Arne Rhinnan and his sailors, in taking the asylum seekers on board, feeding them, giving them water and shelter, advocating for them, did exactly what Jesus advocated in his command to “love your neighbour” (Mark 12) and his story about “whatever you do to the least of these, you do to me” (Matt 25).

Except that’s not the end of the story. The intransigence of the Australian Government soon became evident. Within hours, the Tampa was told it was prohibited from entering Australian waters. Those on board were taken by Australian forces and sent to Nauru, not permitted to land in Australia.

The Federal Government continued the practice of “boat turnbacks”. Boats carrying asylum seekers were called Suspected Illegal Entry Vessels, or SIEVs. No SIEVs were to be allowed to enter Australian waters. No asylum seekers on boats were to land on Australian shores. The Government had set the course for the next two decades of rejection and stereotyping of asylum seekers as “illegal” (which they weren’t, and aren’t, under international law).

And boat turnbacks morphed into border control. And Immigration, a federal department, transformed into Border Protection. Both Labor governments (2007–2013) and conservative governments (2001–2007, continued from 2013 onwards) have refused entry to “boat arrivals”.

It’s the exact flip side of the parable of Jesus—those who fail to welcome the stranger, feed the hungry and give water to the thirsty, those who fail to give shelter to the homeless—these are the ones who fail to recognise Jesus in “the least of these my brothers and sisters” (Matt 25:45). These are the one to who Jesus declares that their fate is, “these will go away into eternal punishment, but the righteous into eternal life”. That’s in the story that Jesus told.

But in the story of the Palapa and the Tampa, the Norwegian sailors and the Afghani asylum seekers, a very different fate lay in store. The shameful saga of the claims about “children overboard” took hold in the public narrative. The claims were later proven to be entirely confected. But the stigma attached to the asylum seekers took hold. It exacerbated the racist denigration and discrimination that had been fostered already in Australia by Pauline Hanson in 1997–98, and which Prime Minister Howard refused to condemn or even to address.

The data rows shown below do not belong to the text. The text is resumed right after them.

TaSbO5 [No. 38] was studied in GGA-PBE, where its electron effective mass equals 0.46 m₀.
Within GGA-PBEsol, AlInN2 [No. 156] (using the GaAlN2 cell parameters) is found to have an electron effective mass of 0.21 m₀.
Within r²SCAN, Al3Ga3As5Sb [No. 8] (ε_biax = +1% in the (001) plane) is found to have an electron effective mass of 0.12 m₀.
Within GGA-PBEsol, Y3NaS3TeSe [No. 174] is found to have an electron effective mass of 0.52 m₀.
TiSi6C7 [R3m] (+1.5% biaxial strain in the (0001) plane, other dimensions held) was studied in GGA-PBEsol, where its electron effective mass equals 1.02 m₀.
Pb4SSe3 [No. 139] was studied in GGA-PBE (remark: doubtful: the gap is so narrow that the bands may be inverted), where its electron effective mass equals 0.13 m₀.
ZnMg2O3 [No. 164] (uniaxial [0001] strain of +3%) was studied in GGA-PBE, where its electron effective mass equals 0.29 m₀.
MoWO6 [No. 85] was studied in revPBE (remark: doubtful), where its electron effective mass equals 0.24 m₀.
Within revPBE, AlGa2ScN4 [No. 111] is found to have an electron effective mass of 0.26 m₀.
Li4Br3Cl [No. 221] (sheared by +1.12% between the [001] and [110] axes) was studied in GGA-PBEsol, where its electron effective mass equals 0.37 m₀.
Within GGA-PBEsol, AlIn2YO6 [No. 146] (uniaxial [0001] strain of +1.6%) is found to have an electron effective mass of 0.30 m₀.
elemental selenium [No. 152] was studied in r²SCAN+D3(BJ)-ATM (remark: doubtful: it relaxed to a cell whose proportions differ from the given one's by over 8%), where its electron effective mass equals 0.23 m₀.
Within GGA-PBEsol, NbBiBa2O6 [No. 25] (remark: doubtful) is found to have an electron effective mass of 1.55 m₀.
Within rSCAN, Ga8Te3Se3S2 [Pm] is found to have an electron effective mass of 0.19 m₀.
Within GGA-PBEsol, AlInAsP [No. 160] is found to have an electron effective mass of 0.08 m₀.
GaBAsSb [No. 160] was studied in LDA, where its electron effective mass equals 0.29 m₀.
Pb4SSeTe2 [Pmm2] (-0.8% biaxial strain in the (001) plane) was studied in optB86b-vdW (remark: doubtful: the result may have an error that comes from the set-up or the analysis), where its electron effective mass equals 0.15 m₀.
Within GFN1-xTB (tight binding), GeSi2 [No. 15] (remark: doubtful: the gap is so narrow that the bands may be inverted) is found to have an electron effective mass of 0.42 m₀.
Within r²SCAN+rVV10, ScB2N3 [Fmm2] is found to have an electron effective mass of 0.53 m₀.
A two-dimensional (2D) nanosheet of MgSnO2 was studied in GGA-PBEsol, where its electron effective mass equals 0.76 m₀.
Within LDA, Bi2Mg2Ca [No. 164] (uniaxial [0001] strain of -1.5%) is found to have an electron effective mass of 0.28 m₀.
Within GLLB-SC, YTlS2 [No. 166] is found to have an electron effective mass of 0.94 m₀.
Within GGA-PBEsol, GaPO4 [I-4] is found to have an electron effective mass of 0.61 m₀.
Within GFN1-xTB (tight binding), Ti3ZrO8 [No. 8] (ε_biax = +0.8% in the (100) plane) (remark: doubtful) is found to have an electron effective mass of 3.23 m₀.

The incident involving the Palapa and the Tampa was not a one-off, unusual occurrence. It actually taps deep into the racism in the Australian psyche that has been fostered in various ways since 1788. It is a continuing shame that stains our conscience and disfigures our society. It provides a warning, a rebuke, a challenge. Is this really who we are? who we want to be? who we should be?

Twenty years years on from the Palapa and the Tampa, and the dishonesty of “children overboard”, it is time to reconsider—to leave behind the racist discrimination and vilification that has too often been evident in Australian society. It is time we became something different.